◆ Tasks to perform:
1. Answer these short questions from the MapReduce notes.
(a) What does the master do once all map tasks and reduce tasks have been completed?
(b) How many machines in total are mentioned for the 2004 setup?
(c) How many scheduling decisions must the Master make?
2. List all the numbered headings in the MapReduce notes, with their numbers and in order.

◆ Document passage:
Finally, when all map tasks and reduce tasks have been compeleted, the master wakes up the user program. At this point, the MapReduce call in the user program returns back to the user code.

One way to implement Mapreduce (Using RPC and Threads in golang):

2. Fault Tolerance

Since the MapReduce library is designed to help process very large amounts of data using hundreds or thousands of machines, the library must tolerate machine failures gracefullly. (Must insert fault tolerance into its design)

The master keeps several data structures.
For each map task and reduce task. it stores the state (idle, in-progress, or completed), and the identity of the worker machine.

Worker Failure

We want to completely hide failures from the application programmer.

The master pings every worker periodically. If no response is recieived from a worker in a certain amount of time, the master marks the worker as failed. MR re-runs just the failed maps and reduces.

Details of worker crash recovery

Map worker crashes:

Master notices worker no longer responds to pings.
Master knows which map tasks it ran on the worker, since their output is stored on the failed machine and is there inaccessible by other Reduce workers (no write location back to the master), and the output must be re-executed.
Then Master schedule another worker to run those failed tasks
If some reduces already fetched the intermediate data (if this map is already finished), the reduce need to be re-running

Reduce worker crashes:

Master re-starts worker’s unfinished tasks on other workers.

Master Failure

During the runtime of Master, the master program will write periodic checkpoints to the master data structures.
If the master task dies, a new copy can be started fromm the last checkpointed state.

3. Locality

What will likely limit the performance of MapReduce?

In 2004, authors were limited by network capacity, the paper’s root switch: 100 to 200 gigabits/second, total 1800 machines, so 55 megabits/second/machine. which is relatively small (e.g. much less than disk or RAM speed)

How MR minimize network use?

Master tries to run each Map task on GFS Server where stores its input. (i.e. all computers run both GFS and MR workers) so input is read from local disk, not over network.
Intermediate data goes over network just once. which from Map workers’ local disk -> Reduce workers, rather than using GFS.

4. Task Granularity

How does MR get good load balance?

Wasteful and slow if N-1 servers have to wait for 1 slow server to finish. But the fact is that some tasks likely take longer than others.

We subdivide the map phase into M pieces and the reduce phase into R pieces. Ideally, M and R should be much larger than the number of worker machines. (i.e. many more tasks than workers).

Master hands out new tasks to workers who finish previous tasks, so “faster” servers do more than “slower” ones, finish about the same time(hopefully), which improves dynamic load balancing.

But there are also some limitations of how large M and R can be, some kind of “trade-off”, since the Master must make O(M + R) scheduling decisions.

◆ Information supplied:
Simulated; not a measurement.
{"property": "local vibrational modes of a defect", "host": "germanium", "formula": "Ge", "defect": "N on a site of Ge paired with Si on a site of Ge", "symbol": "N_Ge–Si_Ge", "charge": "0", "space_group_of_the_host": "Fd-3m", "series": ["Local modes of N on a site of Ge paired with another defect, in germanium", "Local modes of N_Ge–Si_Ge in germanium, by charge", "Local modes of N_Ge–Si_Ge(0) across hosts"], "method": "Every value is calculated by DFT, and not measured, in the plane-wave PAW program VASP 6.6.1, and is in the meta-GGA r²SCAN unless it's under another method's name. The cell has 64 sites, on the measured lattice (at 298 K, doi:10.1107/S0021889875010965), with a shifted 2×2×2 k-mesh, a cutoff of 500 eV and the PAW files Ge_d, N_GW_new and Si. Each run began with a rough one in PBEsol. The form and spin that it starts from were the lowest at this charge in HSE06, in a search of many sites, shapes and spins in our DFT code, on an earlier build, in which this charge is stable for some Fermi levels. Such a search misses a lower form in about 4% of cases. r²SCAN relaxed that start, and moved each light atom (N#2 and Si#1) by ±0.02 Å along three axes. The other force constants began as the perfect supercell's in r²SCAN, with guessed springs for new bonds. Those that a local mode needs were then calculated, by further moves along it, until at least 95% of it lay along calculated moves. That analysis is by our own code. To compare methods, r²SCAN, the screened hybrid HSE06 and the GGAs PBEsol and RPBE were each set to relax the defect in a cell of 64 sites with one k-point, and to move it there along the highest of those modes, up to three (only the highest of a degenerate set), allowing for a small change in their shape. All keep that one lattice. Each method's own would change its values. There is no dispersion term, spin–orbit coupling, temperature or zero-point expansion of the lattice.", "lab_check": "For modes of heavier atoms, r²SCAN passed a check against 45 measured lines in semiconductors, with none in an oxide. It found no mode for one. Its harmonic values of the rest were 2.0% off on average and 9% at worst, and its changes between defects in one host were 8% off, with the right sign in 269 of the 270 that were over 3%. HSE06 was about 2% off, and PBEsol and RPBE 3 to 4% too low. Over both H and heavier atoms, 45 isotope shifts were 4.6% off. Most of the measured lines were read in abstracts, reviews and tables, and no mode in a gap of the host's bands was among them.", "known_error": "No larger cell was tried in this host. In silicon, a cell of this size with this k-mesh mostly gave wavenumbers up to 3% lower than one of 216 sites, and another structure for H beside Pt or Ag. Harder PAW files at 950 eV changed 115 defects' modes by 0.5% on average and 7% at most, and two others' structure or state. Moving every atom changed three defects' by at most 0.2%. A mode near a band's edge can count as local in one cell and not in another, and one can be missed if it's weakly localised, above all in a gap, or if it lies mostly on a displaced neighbour. Under 1,000 cm⁻¹ HSE06's values, which come from its forces, typically differ by under 1% from those that its energies give, but by up to 7% in the cases that were checked.", "definitions": "A local mode here lies outside the perfect crystal's phonon bands (over 1% above their top, or in a gap and 2.5% clear of them), and has at least 30% of its kinetic energy on the light atoms and their neighbours. The defect's other atoms may have modes of their own, which are given apart, and only where they were calculated and lie over 2% above the bands. The point group is that of the atoms within about 3 Å of the defect, to 0.05 Å. Modes that it makes degenerate are given as one, at their mean, since the cell's shape and its k-points can split them, and can lower the point group too. Wavenumbers are harmonic unless they're called anharmonic, and are for each element's commonest isotope. Whether a mode shows in infrared absorption or Raman scattering isn't calculated. A light atom's force constants and own wavenumbers are with every other atom held, along its three principal axes, and aren't lines of a spectrum. Its quartiles are those of the wavenumbers among which its kinetic energy along that axis is shared once all atoms move. Inside the host's bands these are rough, since they rest mostly on the perfect crystal's force constants, and are no sharp lines. A small v is a vacancy.", "notes": ["PBEsol has no values, as it relaxed to another structure, or put the unpaired electrons elsewhere.", "RPBE has no values, as it relaxed to another structure, or put the unpaired electrons elsewhere."], "structure_in_r²SCAN": {"shape": "One Si lies 0.45 Å from a 4-fold site of Ge, with 1 N at 1.80 Å and 3 Ge at 2.42 to 2.50 Å. One N lies 0.59 Å from a 4-fold site of Ge, with 1 Si at 1.80 Å and 2 Ge at 2.01 Å. Those two atoms are 1.80 Å apart.", "point_group": "Cs", "atoms_Å": {"Si#1": "0.000 0.000 0.000", "N#2": "-0.887 1.286 -0.886", "Ge#3": "-2.348 2.292 0.047", "Ge#4": "0.047 2.292 -2.349", "Ge#5": "1.539 1.049 1.539", "Ge#6": "-1.230 -1.630 1.442", "Ge#7": "1.442 -1.630 -1.231", "Ge#8": "-2.704 -0.410 -2.705"}, "largest_force_left_eV/Å": 0.008}, "electrons_in_r²SCAN": {"net_spin_μB": 1, "moments_in_the_atoms'_spheres_μB": {"N#2": 0.08, "Ge#8": 0.26}, "least_gap_within_one_spin_at_the_k_point_eV": 0.42, "energies_of_other_net_spins_above_it_unrelaxed_with_64_sites_and_one_k_point_eV": {"3 μB": 0.81}}, "top_of_the_host's_phonon_bands_in_r²SCAN": "297 cm⁻¹, from the force constants of a perfect cell of 216 sites.", "local_modes": [{"r²SCAN_wavenumber_cm⁻¹": 668, "degeneracy": 1, "lies": "125% above the host's phonon bands", "motion": "It's shared by Si#1 and N#2.", "shares_of_its_kinetic_energy": {"N#2": 0.75, "Si#1": 0.24}, "moves_for_a_longest_of_1": {"Si#1": "0.20 -0.28 0.20", "N#2": "-0.45 0.78 -0.44"}, "changes_of_bonds_with_those_moves": {"Si#1–N#2": 1.4, "N#2–Ge#3": -0.53, "N#2–Ge#4": -0.52, "Si#1–Ge#5": -0.15, "Si#1–Ge#6": -0.21, "Si#1–Ge#7": -0.21}, "direction_of_N#2's_move": "16° from a ⟨111⟩ direction", "isotopes_in_r²SCAN": [{"change": "¹⁵N in place of ¹⁴N at N#2", "wavenumber_cm⁻¹": 651, "shift_cm⁻¹": -16.8}, {"change": "³⁰Si in place of ²⁸Si at Si#1", "wavenumber_cm⁻¹": 663, "shift_cm⁻¹": -5.3}], "by_method_with_64_sites_and_one_k_point_cm⁻¹": {"r²SCAN": 666, "HSE06": 679}, "methods'_range_as_%_of_their_mean": 2.0}, {"r²SCAN_wavenumber_cm⁻¹": 491, "degeneracy": 1, "lies": "65% above the host's phonon bands", "shares_of_its_kinetic_energy": {"N#2": 0.85, "Si#1": 0.09, "Ge#3": 0.03, "Ge#4": 0.02}, "moves_for_a_longest_of_1": {"Si#1": "0.16 0.00 -0.16", "N#2": "-0.71 0.00 0.71", "Ge#3": "0.05 -0.02 -0.05", "Ge#4": "0.05 0.02 -0.05"}, "changes_of_bonds_with_those_moves": {"N#2–Ge#3": -0.91, "N#2–Ge#4": 0.91, "Si#1–Ge#6": 0.19, "Si#1–Ge#7": -0.19}, "direction_of_N#2's_move": "0° from a ⟨110⟩ direction", "isotopes_in_r²SCAN": [{"change": "¹⁵N in place of ¹⁴N at N#2", "wavenumber_cm⁻¹": 477, "shift_cm⁻¹": -14.1}, {"change": "³⁰Si in place of ²⁸Si at Si#1", "wavenumber_cm⁻¹": 489, "shift_cm⁻¹": -1.4}], "by_method_with_64_sites_and_one_k_point_cm⁻¹": {"r²SCAN": 475, "HSE06": 496}, "methods'_range_as_%_of_their_mean": 4.3}, {"r²SCAN_wavenumber_cm⁻¹": 375, "degeneracy": 1, "lies": "26% above the host's phonon bands", "motion": "It mainly stretches Ge#5–Si#1.", "shares_of_its_kinetic_energy": {"Si#1": 0.77, "Ge#5": 0.14, "N#2": 0.05}, "moves_for_a_longest_of_1": {"Si#1": "-0.54 -0.64 -0.54", "N#2": "0.16 0.29 0.16", "Ge#5": "0.16 0.13 0.16", "Ge#6": "0.06 0.06 0.00", "Ge#7": "0.00 0.06 0.06"}, "changes_of_bonds_with_those_moves": {"N#2–Ge#3": -0.12, "N#2–Ge#4": -0.12, "Si#1–Ge#5": 1.23, "Si#1–Ge#6": -0.44, "Si#1–Ge#7": -0.44}, "direction_of_Si#1's_move": "5° from a ⟨111⟩ direction", "isotopes_in_r²SCAN": [{"change": "¹⁵N in place of ¹⁴N at N#2", "wavenumber_cm⁻¹": 374, "shift_cm⁻¹": -0.6}, {"change": "³⁰Si in place of ²⁸Si at Si#1", "wavenumber_cm⁻¹": 365, "shift_cm⁻¹": -9.6}], "by_method_with_64_sites_and_one_k_point_cm⁻¹": {"r²SCAN": 381, "HSE06": 388}, "methods'_range_as_%_of_their_mean": 1.7}, {"r²SCAN_wavenumber_cm⁻¹": 336, "degeneracy": 1, "lies": "13% above the host's phonon bands", "shares_of_its_kinetic_energy": {"Si#1": 0.71, "Ge#7": 0.08, "Ge#6": 0.07, "N#2": 0.07, "Ge#3": 0.02}, "moves_for_a_longest_of_1": {"Si#1": "-0.73 0.05 0.68", "N#2": "-0.32 0.04 0.29", "Ge#3": "0.08 -0.06 -0.04", "Ge#4": "0.04 0.04 -0.06", "Ge#5": "0.05 0.00 -0.04", "Ge#6": "0.13 0.08 -0.11", "Ge#7": "0.12 -0.09 -0.13"}, "changes_of_bonds_with_those_moves": {"N#2–Ge#3": -0.49, "N#2–Ge#4": 0.42, "Si#1–Ge#6": -0.9, "Si#1–Ge#7": 0.99}, "direction_of_Si#1's_move": "3° from a ⟨110⟩ direction", "isotopes_in_r²SCAN": [{"change": "¹⁵N in place of ¹⁴N at N#2", "wavenumber_cm⁻¹": 336, "shift_cm⁻¹": -0.8}, {"change": "³⁰Si in place of ²⁸Si at Si#1", "wavenumber_cm⁻¹": 328, "shift_cm⁻¹": -8.0}]}, {"r²SCAN_wavenumber_cm⁻¹": 334, "degeneracy": 1, "lies": "13% above the host's phonon bands", "shares_of_its_kinetic_energy": {"Si#1": 0.54, "N#2": 0.16, "Ge#4": 0.09, "Ge#3": 0.08, "Ge#6": 0.04, "Ge#7": 0.03, "Ge#5": 0.02}, "moves_for_a_longest_of_1": {"Si#1": "-0.35 0.82 -0.45", "N#2": "-0.20 0.69 -0.25", "Ge#3": "0.15 -0.18 -0.02", "Ge#4": "-0.03 -0.19 0.16", "Ge#5": "0.07 -0.04 0.08", "Ge#6": "-0.03 -0.13 0.09", "Ge#7": "0.08 -0.12 -0.01"}, "changes_of_bonds_with_those_moves": {"Si#1–N#2": -0.27, "N#2–Ge#3": -0.58, "N#2–Ge#4": -0.66, "Si#1–Ge#5": 0.23, "Si#1–Ge#6": 0.78, "Si#1–Ge#7": 0.64}, "direction_of_Si#1's_move": "21° from a ⟨111⟩ direction", "isotopes_in_r²SCAN": [{"change": "¹⁵N in place of ¹⁴N at N#2", "wavenumber_cm⁻¹": 333, "shift_cm⁻¹": -1.9}, {"change": "³⁰Si in place of ²⁸Si at Si#1", "wavenumber_cm⁻¹": 328, "shift_cm⁻¹": -6.3}]}], "light_atoms_in_r²SCAN": [{"atom": "N#2", "neighbours_Å": {"Si#1": 1.796, "Ge#3": 2.005, "Ge#4": 2.006}, "principal_axes": [{"axis": "0.44 -0.78 0.44", "force_constant_eV/Å²": 18.3, "own_wavenumber_cm⁻¹": 596, "quartiles_cm⁻¹": [670, 670, 670]}, {"axis": "-0.71 0.00 0.71", "force_constant_eV/Å²": 11.1, "own_wavenumber_cm⁻¹": 464, "quartiles_cm⁻¹": [490, 490, 490]}, {"axis": "0.55 0.62 0.55", "force_constant_eV/Å²": 3.03, "own_wavenumber_cm⁻¹": 243, "quartiles_cm⁻¹": [200, 240, 270]}]}, {"atom": "Si#1", "neighbours_Å": {"N#2": 1.796, "Ge#5": 2.416, "Ge#6": 2.5, "Ge#7": 2.501}, "principal_axes": [{"axis": "-0.51 0.70 -0.51", "force_constant_eV/Å²": 17.9, "own_wavenumber_cm⁻¹": 417, "quartiles_cm⁻¹": [330, 330, 340]}, {"axis": "0.50 0.72 0.48", "force_constant_eV/Å²": 11.8, "own_wavenumber_cm⁻¹": 338, "quartiles_cm⁻¹": [370, 370, 370]}, {"axis": "0.70 -0.01 -0.71", "force_constant_eV/Å²": 11.1, "own_wavenumber_cm⁻¹": 329, "quartiles_cm⁻¹": [340, 340, 340]}]}], "bonds_by_method_with_64_sites_and_one_k_point_Å": {"Si#1–N#2": {"r²SCAN": 1.797, "HSE06": 1.798}}, "host_crystal": {"primitive_cell_Å": ["0.0000 2.8289 -2.8289", "-2.8285 -2.8288 0.0000", "0.0000 2.8289 2.8289"], "supercell_matrices": {"64 sites": [[2, 4, 2], [2, 0, 2], [2, 0, -2]]}}, "run_times": ["r²SCAN relaxation, force constants and local modes, in VASP, in the small cell, on a 2×2×2 k-mesh (64 atoms): 19,700 s on 32 vCPUs (AMD EPYC).", "r²SCAN relaxation and displacements, in VASP, in the small cell (64 atoms): 2,470 s on 32 vCPUs (Intel Xeon).", "HSE06 relaxation and displacements, in VASP, in the small cell (64 atoms): 9,503 s on 32 vCPUs (AMD EPYC).", "PBEsol relaxation and displacements, in VASP, in the small cell (64 atoms): 2,979 s on 32 vCPUs (AMD EPYC).", "RPBE relaxation and displacements, in VASP, in the small cell (64 atoms): 1,492 s on 32 vCPUs (AMD EPYC).", "r²SCAN single point at another spin, in VASP, in the small cell (64 atoms): 149 s on 32 vCPUs (AMD EPYC)."]}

◆ Answers to the tasks:
1.
(a) It wakes up the user program.
(b) 1800
(c) O(M + R)

2.
2. Fault Tolerance
3. Locality
4. Task Granularity